Special features available in the OS list

You may have noticed that the OS list not only includes Linux distributions but also other tools:

  • Misc utility images: In this subsection, you’ll find ways to update and change the bootloader on your Raspberry Pi, without having to install Raspberry Pi OS first. This can be useful if you want to switch from SD to USB boot or if you intend to try the new network boot feature on your Raspberry Pi.
    You’ll also find PINN OS there, which is a great tool for multi-boot (more details here).
  • Erase: Quickly format your SD card or USB drive with this feature. You could also use Gparted as explained here, but Raspberry Pi Imager has this feature built-in.

OS Customization

Last, but not least, if you use this tool for a Raspberry Pi, you can pre-configure your system before the first boot with the advanced options available for some distributions (especially for Raspberry Pi OS and Debian-based distributions).

With the latest version of Raspberry Pi Imager, it’s pretty hard to miss these options, but let’s take a moment to explain what it i and why you should use them.

After picking the distribution from the OS list and the storage device, you’ll get an invitation message to edit the OS options (for supported systems only).

By accepting to edit them, you can set up the default settings for your new system.
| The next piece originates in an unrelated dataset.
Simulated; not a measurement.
{"series": "Ions by the loss of cod from Rh(cod)X, in the gas", "what_changes": "the ligand X", "about": "These values are gathered from the members' own records, and the series may have further members that aren't given here. A pair of members is compared in the methods that have both. The methods disagree on it if two put it in opposite orders, each by more than any stated margin, and it's otherwise too close to tell if one is within that margin. Signs are counted likewise. A percentage is null where the mean size is within the margin. Agreement between methods doesn't show that they're right.", "quantities": [{"quantity": "the threshold at 0 K of dissociative ionisation, in eV", "methods_and_checks": ["A threshold is the least energy that an electron has to bring for the parts at rest, with no barrier or resonance calculated, and a negative one means that the step gives out energy. Single points in PySCF, in a triple-zeta basis with diffuse functions (quadruple zeta for CCSD(T)), on ωB97X-D3(BJ) structures, with a shared spin–orbit shift and, unless the value is vertical, zero-point energy. A member may never have been made. The check that follows covers only the members that are marked as within it. On 16 measured thresholds of dissociative ionisation (of halomethanes, three hydrides and three carbonyls), ωB97M-V is off by a mean of 0.25 eV (2.1%), which passes the limit of 3% that was set beforehand, as do its trends."], "members": [{"member": "e⁻ + RhCp(cod) → RhCp⁺ + cod + 2 e⁻ (X = Cp)", "ωB97M-V": 9.94, "PBE0-D3(BJ)": 10.16, "r²SCAN-D4": 10.4, "B2GP-PLYP-D3(BJ)": 10.62}, {"member": "e⁻ + Rh(MeCp)(cod) → Rh(MeCp)⁺ + cod + 2 e⁻ (X = MeCp, methylcyclopentadienyl)", "ωB97M-V": 9.76, "PBE0-D3(BJ)": 9.94, "r²SCAN-D4": 10.15, "B2GP-PLYP-D3(BJ)": 10.44}, {"member": "e⁻ + Rh(EtCp)(cod) → Rh(EtCp)⁺ + cod + 2 e⁻ (X = EtCp, ethylcyclopentadienyl)", "ωB97M-V": 9.75, "PBE0-D3(BJ)": 9.94, "r²SCAN-D4": 10.14, "B2GP-PLYP-D3(BJ)": 10.42}, {"member": "e⁻ + Rh(C5Me5)(cod) → Rh(C5Me5)⁺ + cod + 2 e⁻ (X = C5Me5, pentamethylcyclopentadienyl)", "ωB97M-V": 9.23, "PBE0-D3(BJ)": 9.34, "r²SCAN-D4": 9.49, "B2GP-PLYP-D3(BJ)": 9.89}, {"member": "e⁻ + Rh(acac)(cod) → Rh(acac)⁺ + cod + 2 e⁻ (X = acac, acetylacetonato)", "ωB97M-V": 10.56, "PBE0-D3(BJ)": 10.65, "r²SCAN-D4": 10.88, "B2GP-PLYP-D3(BJ)": 11.19}, {"member": "e⁻ + Rh(hfac)(cod) → Rh(hfac)⁺ + cod + 2 e⁻ (X = hfac, hexafluoroacetylacetonato)", "ωB97M-V": 11.74, "PBE0-D3(BJ)": 11.84, "r²SCAN-D4": 12.04, "B2GP-PLYP-D3(BJ)": 12.4}, {"member": "e⁻ + Rh(Me-amd)(cod) → Rh(Me-amd)⁺ + cod + 2 e⁻ (X = Me-amd, N,N'-dimethylacetamidinato)", "ωB97M-V": 9.83, "PBE0-D3(BJ)": 9.95, "r²SCAN-D4": 10.19, "B2GP-PLYP-D3(BJ)": 10.51}], "agreement": {"margin": 0.05, "all methods": {"on_each_member's_sign": {"agree": 7, "disagree": 0}, "on_each_pair's_order": {"agree": 18, "disagree": 0, "too_close_to_tell": 3}}, "PBE0-D3(BJ) against ωB97M-V": {"on_each_member's_sign": {"agree": 7, "disagree": 0}, "on_each_pair's_order": {"agree": 18, "disagree": 0, "too_close_to_tell": 3}, "mean_difference": 0.144, "mean_absolute_difference_as_percent_of_the_mean_size": 1.4, "mean_absolute_difference_in_changes_between_members_as_percent_of_their_mean_size": 6.9}, "r²SCAN-D4 against ωB97M-V": {"on_each_member's_sign": {"agree": 7, "disagree": 0}, "on_each_pair's_order": {"agree": 18, "disagree": 0, "too_close_to_tell": 3}, "mean_difference": 0.354, "mean_absolute_difference_as_percent_of_the_mean_size": 3.5, "mean_absolute_difference_in_changes_between_members_as_percent_of_their_mean_size": 9.1}, "B2GP-PLYP-D3(BJ) against ωB97M-V": {"on_each_member's_sign": {"agree": 7, "disagree": 0}, "on_each_pair's_order": {"agree": 20, "disagree": 0, "too_close_to_tell": 1}, "mean_difference": 0.666, "mean_absolute_difference_as_percent_of_the_mean_size": 6.6, "mean_absolute_difference_in_changes_between_members_as_percent_of_their_mean_size": 2.3}}}, {"quantity": "the threshold at 0 K of dissociative attachment, with the electron on what remains, in eV", "methods_and_checks": ["A threshold is the least energy that an electron has to bring for the parts at rest, with no barrier or resonance calculated, and a negative one means that the step gives out energy. Single points in PySCF, in a triple-zeta basis with diffuse functions (quadruple zeta for CCSD(T)), on ωB97X-D3(BJ) structures, with a shared spin–orbit shift and, unless the value is vertical, zero-point energy. A member may never have been made. Thresholds of attachment aren't checked against measurements."], "members": [{"member": "e⁻ + RhCp(cod) → RhCp⁻ + cod (X = Cp)", "ωB97M-V": 2.87, "PBE0-D3(BJ)": 2.98, "r²SCAN-D4": 3.14, "B2GP-PLYP-D3(BJ)": 3.57}, {"member": "e⁻ + Rh(MeCp)(cod) → Rh(MeCp)⁻ + cod (X = MeCp, methylcyclopentadienyl)", "ωB97M-V": 2.96, "PBE0-D3(BJ)": 3.06, "r²SCAN-D4": 3.2, "B2GP-PLYP-D3(BJ)": 3.66}, {"member": "e⁻ + Rh(EtCp)(cod) → Rh(EtCp)⁻ + cod (X = EtCp, ethylcyclopentadienyl)", "ωB97M-V": 2.95, "PBE0-D3(BJ)": 3.06, "r²SCAN-D4": 3.18, "B2GP-PLYP-D3(BJ)": 3.66}, {"member": "e⁻ + Rh(C5Me5)(cod) → Rh(C5Me5)⁻ + cod (X = C5Me5, pentamethylcyclopentadienyl)", "ωB97M-V": 3.16, "PBE0-D3(BJ)": 3.23, "r²SCAN-D4": 3.3, "B2GP-PLYP-D3(BJ)": 3.88}, {"member": "e⁻ + Rh(acac)(cod) → Rh(acac)⁻ + cod (X = acac, acetylacetonato)", "note": "The methods disagree on the spin of Rh(acac)⁻: the quartet is lower in B2GP-PLYP-D3(BJ), by up to 0.12 eV. The relaxed Rh(acac)⁻ is taken as the doublet in every method. In ωB97M-V, Rh(acac)⁻ is a mixture of spins (⟨S²⟩ is 1.20, against 0.75 for a pure doublet), and no energy is corrected for that.", "ωB97M-V": 3.03, "PBE0-D3(BJ)": 3.19, "r²SCAN-D4": 3.41, "B2GP-PLYP-D3(BJ)": 3.79}, {"member": "e⁻ + Rh(hfac)(cod) → Rh(hfac)⁻ + cod (X = hfac, hexafluoroacetylacetonato)", "note": "In ωB97M-V, Rh(hfac)⁻ is a mixture of spins (⟨S²⟩ is 1.36, against 0.75 for a pure doublet), and no energy is corrected for that.", "ωB97M-V": 2.05, "PBE0-D3(BJ)": 2.11, "r²SCAN-D4": 2.23, "B2GP-PLYP-D3(BJ)": 2.81}, {"member": "e⁻ + Rh(Me-amd)(cod) → Rh(Me-amd)⁻ + cod (X = Me-amd, N,N'-dimethylacetamidinato)", "note": "The methods disagree on the spin of Rh(Me-amd)⁻: the doublet is lower in ωB97M-V, by up to 0.03 eV. The relaxed Rh(Me-amd)⁻ is taken as the quartet in every method.", "ωB97M-V": 3.28, "PBE0-D3(BJ)": 3.38, "r²SCAN-D4": 3.64, "B2GP-PLYP-D3(BJ)": 3.91}], "agreement": {"margin": 0.05, "all methods": {"on_each_member's_sign": {"agree": 7, "disagree": 0}, "on_each_pair's_order": {"agree": 17, "disagree": 1, "too_close_to_tell": 3}}, "PBE0-D3(BJ) against ωB97M-V": {"on_each_member's_sign": {"agree": 7, "disagree": 0}, "on_each_pair's_order": {"agree": 19, "disagree": 0, "too_close_to_tell": 2}, "mean_difference": 0.101, "mean_absolute_difference_as_percent_of_the_mean_size": 3.5, "mean_absolute_difference_in_changes_between_members_as_percent_of_their_mean_size": 9.0}, "r²SCAN-D4 against ωB97M-V": {"on_each_member's_sign": {"agree": 7, "disagree": 0}, "on_each_pair's_order": {"agree": 18, "disagree": 1, "too_close_to_tell": 2}, "mean_difference": 0.257, "mean_absolute_difference_as_percent_of_the_mean_size": 8.9, "mean_absolute_difference_in_changes_between_members_as_percent_of_their_mean_size": 25.7}, "B2GP-PLYP-D3(BJ) against ωB97M-V": {"on_each_member's_sign": {"agree": 7, "disagree": 0}, "on_each_pair's_order": {"agree": 19, "disagree": 0, "too_close_to_tell": 2}, "mean_difference": 0.711, "mean_absolute_difference_as_percent_of_the_mean_size": 24.5, "mean_absolute_difference_in_changes_between_members_as_percent_of_their_mean_size": 12.2}}}]}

For example, you can create the first user and password (which is now a mandatory step on new installations), enable SSH or change the localization options (keyboard layout and time zone).

I encourage you to use this feature, especially if you regularly flash Raspberry Pi OS again and again. Personally, I do it almost every day, and I save a lot of time by filling out this form. You can choose to apply these default settings when selecting “to always use” in the dropdown menu at the top of the form.

If you set a username and password (don’t use “pi”), it’ll skip the first boot wizard that has been added for security reasons in the latest versions.

This is particularly useful for a headless installation of a Raspberry Pi, but can save you time in most cases.